Several months ago I started developing a weird mental habit.
I started to think, What if I only have a year or two to live? What if I only have a couple more birthdays, tops, and then… Whamo! I’m a goner.
Lately, I’ve even started telling myself that I only have a couple more years to go. You know how that make me feel?
Liberated. Strangely but definitely liberated. Free. Even happier.
I mean, it’s not like I’m about to raid my 401k. I haven’t given up saving money.
But in the meantime, I haven’t been very concerned about not getting financially ahead or that my car is making an unhealthy squeaking noise. So what if I have to get a new car? It’ll be the last one I’ll ever have to shop for. Such relief!
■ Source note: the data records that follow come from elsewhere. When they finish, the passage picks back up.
compound, space group, case, method, volume per atom [Å^3/atom], measured
Cr3F7, No. 2, -, r²SCAN+U, 13, -
Ba3FeO4, No. 167, -, r²SCAN+U, 19, -
Au2HgP2, No. 63, -, r²SCAN, 21, -
Ba2BiInS5, No. 36, -, r²SCAN+rVV10, 27, "volume = 27.36 Å³/atom (293 K, diffraction)"
V3AlN, Pm-3m, -, r²SCAN, 12, -
Ba2PdO2Cl2, I4/mmm, -, r²SCAN, 21, -
Th7Ni3, No. 186, -, r²SCAN, 26, volume = 26.23 Å³/atom (diffraction)
As2S3IBr2, No. 1, -, r²SCAN+D4, 32, -
Ti3Fe3C, No. 227, -, r²SCAN, 13, -
GdPdIn, No. 189, -, r²SCAN, 22, -
CoRuP, No. 129, -, r²SCAN+rVV10, 13, -
K3NaFeCl6, No. 12, -, r²SCAN+U+rVV10, 38, "K3NaFeCl6 (R-3c): volume = 25.66 Å³/atom (84 K, diffraction)"
TlSe-type KInS2, No. 140, -, r²SCAN, 26, KInS2 (C2/c): volume = 27.91 Å³/atom (diffraction)
KNiO, No. 12, -, r²SCAN+rVV10, 21, -
Lu2PtGe6, No. 12, spin-restricted, r²SCAN, 19, -
Li7CuO2(O2)4, C2/m, -, GGA-PBE, 9, -
manganese(III) fluoride (MnF3), No. 98, -, r²SCAN+U, 20, MnF3 (C2/c): volume = 12.55 Å³/atom (diffraction)
Ba2PtCl2, No. 164, -, GGA-PBE, 34, -
GdZnSi, No. 109, -, r²SCAN, 20, -
NaLiBe2N2, No. 13, -, r²SCAN+rVV10, 13, -
Er7Ru2Po2, Imm2, -, r²SCAN, 27, -
TlGa2ClF6, No. 7, -, r²SCAN, 15, -
MnFeGa, No. 164, -, GGA-PBE, 12, -
Cs5Zr2I2F11, No. 139, -, r²SCAN, 29, -
C40 tantalum disilicide, No. 180, -, GGA-PBE, 15, volume = 14.47 Å³/atom (diffraction)
Cs3TlSn4, No. 40, -, GGA-PBE, 50, -
MnCo2B, Pnma, -, r²SCAN, 10, -
La12Ni2Sn3, I4/mmm, -, r²SCAN, 32, -
BiHfTaS6, No. 146, -, r²SCAN+rVV10, 23, -
cubic antiperovskite Ba3BiN, -, -, GGA-PBE, 34, -
Ca4BiBr5, No. 12, -, r²SCAN, 34, -
YZnPO, No. 166, -, r²SCAN, 16, -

I’ve already begun to spend less on clothes because what I have will more than last me to the end. I’m even getting along better with a couple family members and I’ve become more social and outgoing. And I’ve stopped putting off plans for summer fun because this could be my this is my last or second-to-last summer.
Realistically, I might have a couple decades ahead of me. But see, by nature I can be a serious worry-wart. We’re talking worrying, fretting, habitual day-after-day planning. I’ve also had to be on my own most of my adult life which means I am SOOOO TIRED of looking after myself. Really worn-out tired.
Yet when I gradually decided to Live Like I’m Gonna Die, my life really did start to feel easier. Lighter.
And how is this change affecting me as a writer?
Well, I’m not planning a book or script on the subject because there are already a ton of stories with characters who learn they will soon die (tragedies), or wrongly think they’ll die but in fact will live (comedies). What this attitude is doing for me as a writer, however, is to make me more focused. I’m determined to get my two Charity MacCay books published, traditionally or indie. I’ll write that very short non-fiction work. And for fun I’ll start that screenplay. But that’s it. I’m finding myself simultaneously disconnecting from writing because I want to have a real life with what time is left me.
So now I do have to ask—have you ever thought about what you would do if you were going to die soon? Not if you had just a few days or months, but a few years at most?
Kinda funny, isn’t it, how thoughts of THE END can make us think of a new beginning.